▸ Task: Of the entries below, return exactly those lines that fall between the one containing "N(EF): 0.498 per eV per atom" and the one containing "## cubic BaGe2Se5 (Fd-3m)", the two end lines included.

▸ Records for this exercise:
Simulation summary

## monoclinic Na2Ag3Sb5Te10 (C2/m), temperature: 600
PET-OMAD, anharmonic (SCPH), on a structure that the potential relaxed and DFT didn't results
static frequency of the softest supercell mode at 600 K from SCPH with an MLIP: 18 1/cm
static frequency of the softest cell-doubling mode at 600 K (SCPH, machine-learned potential): 18 1/cm
static frequency of the lowest Γ-point optical phonon at 600 K from SCPH with a machine-learned potential: 25 1/cm
lattice anharmonicity σ for thermal plus zero-point displacements at 600 K by SCPH with a machine-learning force field: 0.50
SCPH atomic volume at 600 K using a machine learning interatomic potential: 29.45 Å3/atom
SCPH phonon free energy at 600 K using a machine learning interatomic potential: -253.4 meV per atom

## rhombohedral CdGaSbS (R3m)
r2SCAN+rVV10 results
remark: without LO-TO splitting
highest optical phonon frequency at Γ: 307 1/cm

## LiPb2Br5 (C2/c)
r2SCAN+rVV10 results
remark: without LO-TO splitting
highest optical phonon frequency at Γ: 262 1/cm

## trigonal Pb3Po2Se (P-3m1)
r2SCAN+rVV10 results
formation energy: -0.4 eV atom⁻¹

## Sr2Au2GeSi (P-6m2)
r²SCAN results
calculated density: 7.43 g/cm^3
energy of cohesion: 3.88 eV atom⁻¹
N(EF): 0.498 per eV per atom

## cubic BaSn3 (Pm-3m)
r²SCAN results
formation energy: -0.4 eV atom⁻¹
experimental value: BaSn3 (P63/mmc): formation enthalpy = -189 kJ/mol (from Ba and grey Sn)

## tetragonal CuCl (cuprous chloride) (I41/amd)
HSE results
theoretical electronic band gap: 3.0 eV
experimental value: CuCl (F-43m): band gap = 3.3 eV

## tetragonal AuAlGeSe4 (I-4)
r2SCAN+rVV10 results
volume per atom: 24 Å3/atom

## monoclinic NiPtP4 (P21/c)
r2SCAN+rVV10 results
volume per atom: 15 Å3/atom

## La(OH)Se (P21/m)
r²SCAN results
formation energy: -2.2 eV atom⁻¹

## Sc4CS2 (Cmmm)
r2SCAN with the coupling to phonons results
Sommerfeld constant γ from r2SCAN: 9.09 mJ/(mol K²)

## trigonal MoO3 (molybdic oxide) (P31m)
GGA-PBEsol results
magnetization M: 0.0 μB per atom

## NaHF2 (R-3m)
r2SCAN+rVV10 results
volume per atom: 11 Å3/atom
experimental value: volume = 11.98 Å³/atom (diffraction)

## rhombohedral KRhO2 (R-3m), temperature: 300
Boltzmann equation in PBEsol results
mean κL at 300 K (BTE, PBEsol): 33.43 W/mK

## cubic BaGe2Se5 (Fd-3m)
r2SCAN+rVV10 results
volume per atom: 30 Å3/atom

## cubic Rb2CaSnF6 (Fm-3m)
r²SCAN results
volume per atom: 19 Å3/atom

DFT results

Compound; Symmetry; System; Functional; Remark; Result
amorphous SiO₂ with 4.1 OH/nm²; -; reaction O-H* + SiMe3(NEt2) → O-SiMe3* + HNEt2 (SiMe3(NEt2) = (diethylamino)trimethylsilane), 1.45 nm² cell, gas at 10 Pa; transition-state theory on HSE06-D3(BJ)//r2SCAN+rVV10; "r2SCAN+rVV10 missed its lab check on sticking probabilities; one patch of a glass that a learned potential made; the adsorbed and transition states count from slightly different forms of the surface; the reference surface relaxed to a lower form; the slab has a lower form"; "log10 of the net rate per site in s⁻¹ at 150 °C, ignoring competing reactions 3.2; log10 of the net rate per site in s⁻¹ at 250 °C, ignoring competing reactions 2.0; log10 of the net rate per site in s⁻¹ at 350 °C, ignoring competing reactions 1.2; log10 of the net rate per site in s⁻¹ at 450 °C, ignoring competing reactions 0.6"
isolated neutral Na–Ca atom pair; -; lowest electronic state found, spin-unrestricted; scalar-relativistic r2SCAN; -; "number of excess majority-spin electrons at a distance of 2.8 Å 1; number of excess majority-spin electrons at a distance of 3 Å 1; number of excess majority-spin electrons at a distance of 3.25 Å 1"
wurtzite AlN; P6₃mc, No. 186; pair made of an oxygen-on-nitrogen substitution and a nitrogen-site vacancy, charge -2; r²SCAN; such values missed their lab check, which had only other elements; "initial-state Al 2p core-level shift ΔEB with respect to the perfect crystal for the atom at 1.1 Å from the defect centre -1.73 eV; initial-state Al 2p core-level shift ΔEB with respect to the perfect crystal for the atom at 1.7 Å from the defect centre -0.53 eV; initial-state Al 2p core-level binding-energy shift relative to the perfect crystal, averaged over 2 atoms 2.4 Å from the defect center -1.39 eV; initial-state Al 2p core-level binding-energy shift relative to the perfect crystal, averaged over 2 atoms 2.9 Å from the defect center -0.40 eV; initial-state Al 2p core-level shift ΔEB with respect to the perfect crystal for the atom at 3.4 Å from the defect centre -1.40 eV; initial-state Al 2p core-level shift ΔEB with respect to the perfect crystal for the atom at 4.2 Å from the defect centre -0.60 eV"
surface reaction CH₃NH₂_ads → CH₂NH₂_ads + H_ads on single-crystal Ir(111); -; -; harmonic transition-state theory on optB88-vdW//rev-vdW-DF2; the same calculation in rev-vdW-DF2 missed its lab check on barriers; "log₁₀ of the forward rate constant kf (s⁻¹) at 200 °C 3.2; log₁₀ of the forward rate constant kf (s⁻¹) at 300 °C 4.8; log₁₀ of the forward rate constant kf (s⁻¹) at 400 °C 6.0; log10(k_rev/s⁻¹) at 300 °C, per site at unit coverages 3.6; log10 of the reaction probability per incident gas molecule at 300 °C -0.1"
rutile cell of 8 TiO₂ formula units in which 1 Al and 1 Ta occupy Ti sites; -; lowest arrangement found, (110) film at 0% biaxial strain, space group Cm, the ideal rutile cell's axes a ≤ b; LDA; "the same calculation in PBEsol on the r2SCAN+rVV10 structure missed its lab check; for one orientation of the dopants"; "clamped-ion permittivity ε∞,a 6.57; bb component of the electronic dielectric tensor 6.57; ε∞ (E ∥ c) 7.57"
Al segregant at the N-terminated Ru(0001)/TiN(111) coincidence interface; -; substituting for Ru 0.8 Å from the interface plane, one solute atom per 1.01 nm², matched at 16:13 surface cells, rotated by 13.9°, TiN strained by 0.3% and 0.3%; r²SCAN; "not checked against measurements; an idealized interface, with no sites tried inside the TiN"; energy change on moving the solute from a substitutional site in bulk Ru to the segregation site -0.86 eV
gas-phase dissociative electron attachment e⁻ + PH(NHMe)2 → PH(NHMe) + NHMe⁻; -; -; B2GP-PLYP-D3(BJ)//ωB97X-D3(BJ); not checked against measurements; minimum energy thermochemically required for the reaction at 0 K 2.71 eV
Al-terminated CsCl-type RuAl(100) with 16.1 O atoms per nm², deposited at random and annealed; -; mean of 2 samples, 142 Å² surface cell; LAK + Boltzmann transport; "the same calculation in r2SCAN missed its lab check on pure metals; a wider cell would probably scatter more"; "1 - p (0 for a specular surface) 0.461; dρ/d(1/t) per surface in the thick-film limit 3.79 μΩ cm nm"
melt-quenched amorphous InGaZnO₄ (quench rate 270 K/ps); -; O atom (bonded to 1 Ga and 3 Zn at 1.97 to 2.03 Å), defect-free, quenched sample 4; LAK on r2SCAN geometries; "such values missed their lab check; a learned potential made the glass"; ¹⁷O quadrupole coupling C_Q (eQV_zz/h) -1.96 MHz
single Cr atom on free-standing graphene with an O-doped divacancy (4 rim C atoms replaced by O); -; -; HSE06+rVV10 on r2SCAN+rVV10 geometries; "the same calculation in r2SCAN+rVV10 missed its lab check; may not be converged"; "energy at the top of the pass-through barrier, relative to the atom far from the sheet -0.43 eV; energy change from an adatom on the pristine sheet to the transition state for crossing the sheet -0.18 eV"
ZnO (P63mc) with S on 2.78% of the O sites (1.2×10²¹ cm⁻³); -; periodic array of neutral dopants, at the undoped r2SCAN lattice, no spin-orbit coupling; TASK on r2SCAN geometries; not checked against measurements; "ΔE on doping of the lowest split VBM level -0.246 eV; spectral weight carried by the lowest component of the split valence band maximum 11 %; doping-induced shift of the second-lowest sublevel of the split valence band edge 0.093 eV; SW of the 2nd-lowest VBM sublevel 83 %"
θ-Al₂O₃; -; hafnium-on-aluminum substitution, in its lowest form at each charge; r²SCAN; not checked against measurements; "(+1/0) defect level above the top of the valence band 4.76 eV; shift per unit pressure of the (+1/0) defect level measured from the valence band edge, ET − EV 6 meV/GPa; pressure dependence of the (+1/0) level depth below EC, d(EC − ET)/dP 39 meV/GPa"
the reaction CH3NC(CH3)(O)NCH3* → Me-amd* + O* on Ru(10-11); -; Me-amd: N,N'-dimethylacetamidinate; rev-vdW-DF2; not checked against measurements; ΔrE for separately adsorbed species -1.22 eV
gas-phase reaction InH2Cl → InH2 + Cl; -; -; a collision-limit estimate on CCSD(T)//PBE0-D3(BJ); not checked against measurements; "upper-limit estimate of log10(k∞ / s⁻¹) at T = 200 °C -28.5; upper-limit estimate of log10(k∞ / s⁻¹) at T = 300 °C -20.7; upper-limit estimate of log10(k∞ / s⁻¹) at T = 400 °C -15.3"
clean Co(0001); -; "Si atom (in H5NSi3; bonded to H and N, and to 3 Co of the surface) of reacted trisilylamine (split into H8NSi3 (on Co) and H (on Co)), coverage 1.19 per nm²"; r2SCAN ΔSCF on r2SCAN+rVV10 geometries; "not checked against measurements; other products may be lower"; "Si 2p3/2 binding energy shift relative to Si bonded to 3 H and N in gas-phase SiH₃(NSi₂H₆), with the work function of the adsorbate-free surface added -1.75 eV; initial-state part of the Si 2p3/2 shift (relative to Si bonded to 3 H and N in gaseous SiH3(NSi2H6), after adding the adsorbate-free surface's work function) 1.32 eV; final-state (screening) part of the Si 2p3/2 shift (relative to Si bonded to 3 H and N in gaseous SiH3(NSi2H6), after adding the adsorbate-free surface's work function) -3.07 eV"
gas-phase reaction C6H5NH2 + SiH(OSiH3)3 → H2 + Si(OSiH3)3(NHC6H5); -; "second reactant: a molecular model of a hydride; surface modeled: silica"; PW6B95-D3(BJ)//ωB97X-D3(BJ); not checked against measurements; ΔH‡ (298 K, singlet path, vs. separated reactants) 139.7 kJ/mol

▸ Response to this exercise:
N(EF): 0.498 per eV per atom

## cubic BaSn3 (Pm-3m)
r²SCAN results
formation energy: -0.4 eV atom⁻¹
experimental value: BaSn3 (P63/mmc): formation enthalpy = -189 kJ/mol (from Ba and grey Sn)

## tetragonal CuCl (cuprous chloride) (I41/amd)
HSE results
theoretical electronic band gap: 3.0 eV
experimental value: CuCl (F-43m): band gap = 3.3 eV

## tetragonal AuAlGeSe4 (I-4)
r2SCAN+rVV10 results
volume per atom: 24 Å3/atom

## monoclinic NiPtP4 (P21/c)
r2SCAN+rVV10 results
volume per atom: 15 Å3/atom

## La(OH)Se (P21/m)
r²SCAN results
formation energy: -2.2 eV atom⁻¹

## Sc4CS2 (Cmmm)
r2SCAN with the coupling to phonons results
Sommerfeld constant γ from r2SCAN: 9.09 mJ/(mol K²)

## trigonal MoO3 (molybdic oxide) (P31m)
GGA-PBEsol results
magnetization M: 0.0 μB per atom

## NaHF2 (R-3m)
r2SCAN+rVV10 results
volume per atom: 11 Å3/atom
experimental value: volume = 11.98 Å³/atom (diffraction)

## rhombohedral KRhO2 (R-3m), temperature: 300
Boltzmann equation in PBEsol results
mean κL at 300 K (BTE, PBEsol): 33.43 W/mK

## cubic BaGe2Se5 (Fd-3m)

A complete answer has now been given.